Hi guys! It’s been a while! We just got back from our vacation to California. We spent 5 days in Disneyland, a couple in San Diego for my Grandpa’s 80th birthday and then a couple more days in Portland visiting family. I am exhausted. I can’t be the only one who has ever thought “I need a vacation after my vacation!”
But I wouldn’t change it for anything. It was so much fun. We visited with friends and family, stayed up late and got up early. We rode all the rides and, of course, ate all the food. There was churros, ice cream, corn dogs, grey stuff (IT WAS DELICIOUS!), tacos, In n’ Out, pizza and sushi. With all of this eating though, one thing that I missed were vegetables.

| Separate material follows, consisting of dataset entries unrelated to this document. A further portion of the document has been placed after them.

When an In atom (with a share of the trapped electrons; neighbours O at 2.09, 2.10 and 2.13 Å; nearest metal Zn at 2.59 Å; 1.66 Å from the defect) at an O vacancy (charge 0; the missing O was bonded to 1 In and 2 Zn; nearest metals In at 1.7 Å, Zn at 1.7 Å, Zn at 2.6 Å, In at 3.5 Å and In at 3.6 Å) in amorphous In-Zn oxide (In:Zn = 5:1) is calculated with r²SCAN (remark: such values missed their lab check, which had only other elements; a learned potential made the glass), the quadrupole coupling C_Q of ¹¹⁵In is -340 MHz and the field-gradient asymmetry η is 0.32.
When the reaction [C2H3O2]* + AlMe3 → Me* + [C2H3O2]AlMe2 (AlMe3 = trimethylaluminium) at a full inhibitor layer of acetic acid (bound by AcOH + OH* → C2H3O2* + H2O; 3.4 per nm²) on OH-terminated amorphous SiO2 (4.1 OH nm⁻²) (10 Pa gas pressure, 1.45 nm² cell) is calculated with transition-state theory on r2SCAN+rVV10 (remark: not checked against measurements; from a constrained structure, not a true saddle; one patch of a glass that a learned potential made; the slab has a lower form; with estimated vibrations), the log10 of the prefactor of the reaction from the adsorbed state in s⁻¹ (250 °C) is 13.1 and the log10 of the rate constant of the reaction from the adsorbed state in s⁻¹ (250 °C) is 1.1.
When an interstitial carbon atom paired with a substitutional fluorine atom on the copper site in cubic copper (Cu) (#225) (pair at 2.61 Å in a cell of 108 lattice sites, no bridging host atoms, 5 Cu in the first shell of C) is calculated with r²SCAN, the change in the relaxation volume on pairing is 0.3 Å³, the largest displacement of a host atom is 0.15 Å, the Bader charge of C is -0.79 e, the shortest C-Cu distance is 1.88 Å, the Bader charge of F is -0.75 e and the shortest F-Cu distance is 2.14 Å.
When the gas-phase dissociation AlF3(NCMe)⁺ → AlF2(NCMe) + F⁺ (NCMe: acetonitrile) is calculated with ωB97M-V//ωB97X-D3(BJ) (remark: not checked against measurements; unsure, as CCSD(T) disagrees), the dissociation energy at 0 K is 12.65 eV.
When an N atom (in C2H6N; bonded to 2 C, and to Ti of the surface; one of 2 alike) of reacted Sn(NMe2)4 (split into C2H6NSn (on Si and Ti), 2 × C2H6N (on Ti) and C2H6N (on Si)) on clean (001)-oriented C54 TiSi2 surface (θ = 0.64 nm⁻²) is calculated with RPBE ΔSCF on r2SCAN+rVV10 geometries (remark: not checked against measurements; the thin slab distorts; the surface is metastable, as it has a lower form; other products may be lower), the core-level N 1s binding-energy shift (relative to N bonded to 2 C and Sn in gaseous Sn(NMe2)4, after adding the adsorbate-free surface's work function) is -1.78 eV.
We ran HSE06 on interstitial H near the interface of SiO2 on Si(110) (1.5 Å into the Si from interface 1, bonded to 2 Si at charge +1, bonded to 1 Si at charge -1) (remark: one site in one model; this method missed its lab check) and found that its isotropic Si-29 hyperfine coupling of the atom with the most spin (charge state 0) is -275.5 MHz.
We ran B3LYP-D4/C-PCM with 12 explicit outer waters on the aqueous [Cu(C4H4O6)(H2O)3] complex (octahedral, doublet, ligand bound by 1 alcohol OH and 2 carboxyl O, protonated at alcohol O and coordinated alcohol O; ligand, in any protonation state: L-tartrate) and found that its mean bond length from Cu to the ligand's carboxyl O is 1.984 Å, its mean bond length from Cu to the ligand's alcohol OH is 2.478 Å, its mean bond length from Cu to water is 2.133 Å, its number of hydrogen bonds donated to the outer waters is 7 and its number of hydrogen bonds accepted from the outer waters is 5.
When a surface Ni atom (bonded to 4 Si, and to O of the adsorbate; 0.1 Å above the adsorbate-free surface's top heavy atom) beside intact adsorbed RuO4 on pristine NiSi(010) in the Pnma setting with b as the smallest lattice parameter (θ = 0.89 nm⁻²) is calculated with RPBE ΔSCF on r2SCAN+rVV10 geometries (remark: its lab check passed, but had no case like this; the thin slab distorts; the surface is metastable, as it has a lower form; partly dissociated, with a bond stretched by over 18%; its calibration, in a metal, may not carry over; at best metastable, as a reacted form is lower), the core-level Ni 2p3/2 binding energy (from the Fermi level, calibrated to one measured line) is 853.28 eV.
When adsorbed CH2CHCO on Rh(111) is calculated with optB88-vdW//rev-vdW-DF2 (remark: the same calculation in rev-vdW-DF2 missed its lab check), the formation energy (against CH4(g), H2O(g) and H2(g)) is 2.72 eV.
We ran HSE06 on B on C's site next to interstitial F in 4H-SiC (P63mc) (4H polytype, charge +1, spin 1/2, on the quasi-cubic site of C, about Cs symmetry, nucleus: B with 1 F at 1.43 Å and 3 Si at 1.92 to 2.08 Å, part of the defect and with the most spin) (remark: in a test radical the isotropic part was over 25% off the all-electron value) and found that its isotropic ¹¹B hyperfine coupling a is 14.6 MHz and its axial ¹¹B hyperfine coupling b (A∥ = a + 2b) is 29.5 MHz.
When an In atom (bonded to 6 O; 3.68 Å from the defect) at an O vacancy (charge 0; the missing O was bonded to 3 In and 1 Zn; nearest metals Zn at 1.9 Å, In at 2.0 Å, In at 2.1 Å, In at 2.3 Å and In at 3.7 Å) in amorphous In-Ga-Zn oxide (In:Ga:Zn = 4:1:1) is calculated with LAK on r2SCAN geometries (remark: such values missed their lab check, which had only other elements; a learned potential made the glass; it may ionize in a larger cell), the quadrupole coupling C_Q of ¹¹⁵In is 105 MHz.
We ran transition-state theory on HSE06-D3(BJ)//r2SCAN+rVV10 on the reaction SnCl4 → SnCl3* + Cl* on clean Ge(100)-p(2×2) with buckled dimers (10 Pa gas pressure, 1.28 nm² cell) (remark: r2SCAN+rVV10 missed its lab check on sticking probabilities; a lower path may exist; an upper limit; no saddle was found; with estimated vibrations) and found that its log10 of the net rate per site in s⁻¹, ignoring competing reactions (150 °C) is 4.2, its log10 of the net rate per site in s⁻¹, ignoring competing reactions (250 °C) is 4.2, its log10 of the net rate per site in s⁻¹, ignoring competing reactions (350 °C) is 4.1 and its log10 of the net rate per site in s⁻¹, ignoring competing reactions (450 °C) is 4.1.
When GaAs (F-43m) with Be on 1.56% of the Ga sites (3.4×10²⁰ cm⁻³) (periodic array of neutral dopants, at the undoped r2SCAN lattice, no spin-orbit coupling) is calculated with LAK on r2SCAN geometries (remark: the same calculation in HSE06 missed its lab check), the rise of the absorption edge (undoped host with as many holes in rigid bands) is 0.281 eV, the optical effective mass (undoped host with as many holes in rigid bands) is 0.410 m_e and the unscreened plasma energy (undoped host with as many holes in rigid bands) is 1.07 eV.
When a gallium monovacancy in monoclinic gallium sesquioxide (charge +1, spin 1, on the Ga site with 4 O at a mean 1.84 Å, about C1 symmetry, nucleus: Ga with 5 O at 1.88 to 2.05 Å, part of the defect, 3.5 Å from the atom with the most spin) is calculated with HSE06 (remark: a lower, rearranged state exists; the state is in doubt; the isotropic part lacks core polarization), the isotropic ⁶⁹Ga hyperfine coupling a is -2.98 MHz and the axial ⁶⁹Ga hyperfine coupling b (A∥ = a + 2b) is 0.39 MHz.
When gaseous RhBr(CO) (name: bromo(carbonyl)rhodium) is calculated with ωB97X-D3(BJ), the Rh-Br distance is 2.410 Å, the Rh-C distance is 1.926 Å and the Br-Rh-C angle is 180 degrees.
When an isolated Ni⁰–Cd⁰ atom pair (lowest electronic state found, interaction energy divided by the bare nuclear Coulomb repulsion) is calculated with scalar-relativistic r2SCAN (remark: not checked against measurements), the screening function (1.3 Å apart) is 0.00258, the screening function (1.4 Å apart) is 0.00176, the screening function (1.5 Å apart) is 0.00118, the screening function (1.6 Å apart) is 0.000787, the screening function (1.8 Å apart) is 0.000326 and the screening function (2 Å apart) is 7.56e-05.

Vegetables always seem to be what we eat the least when we are on vacation. Not that we don’t like them. But I mean, if I have to choose between a churro and broccoli, I’m goin’ with the churro.
As soon as we get home though, I am all about the veggies. This Tomato Artichoke Bake was the first thing I made when we got back.
You don’t need much to enjoy this Tomato Artichoke Bake. I used canned artichoke hearts because it was all I could find. If you can find frozen artichoke hearts, those would work well too. I also used fresh bread crumbs. I would not use pre-made bread crumbs because they won’t give you the crunchy texture that this dish needs.
My whole family loved this Tomato Artichoke Bake. It makes a great summer side dish but I can see myself making this all year long!
Tomato Artichoke BakePrint Recipe
- 1 tablespoon butter
- 1 tablespoon plus 1 teaspoon olive oil, divided
- 1 garlic clove, minced
- 2 cups fresh bread crumbs
- 2 (14 ounce) cans quartered artichoke hearts, drained
- 1 cup halved cherry tomatoes
- 2 tablespoons non-pareil capers
- black pepper to taste
- 1/4 cup grated parmesan cheese, divided
- fresh chopped parsley
Preheat oven to 425.
Heat butter and 1 teaspoon olive oil together in a skillet. Add garlic and cook just until fragrant, about 30 seconds. Add in bread crumbs and cook just until toasted.
In a 9 inch pie pan (or other baking dish) combine artichoke hearts, tomatoes, capers and remaining tablespoon of olive oil. Sprinkle fresh cracked pepper over the top. Sprinkle 1/2 of parmesan cheese on top.
Spread toasted bread crumbs on top. Top with remaining parmesan cheese. Bake in preheated oven for 10 minutes. Reduce heat to 350 and cook for another 10 - 15 minutes or until golden brown.
Top with fresh chopped parsley and serve.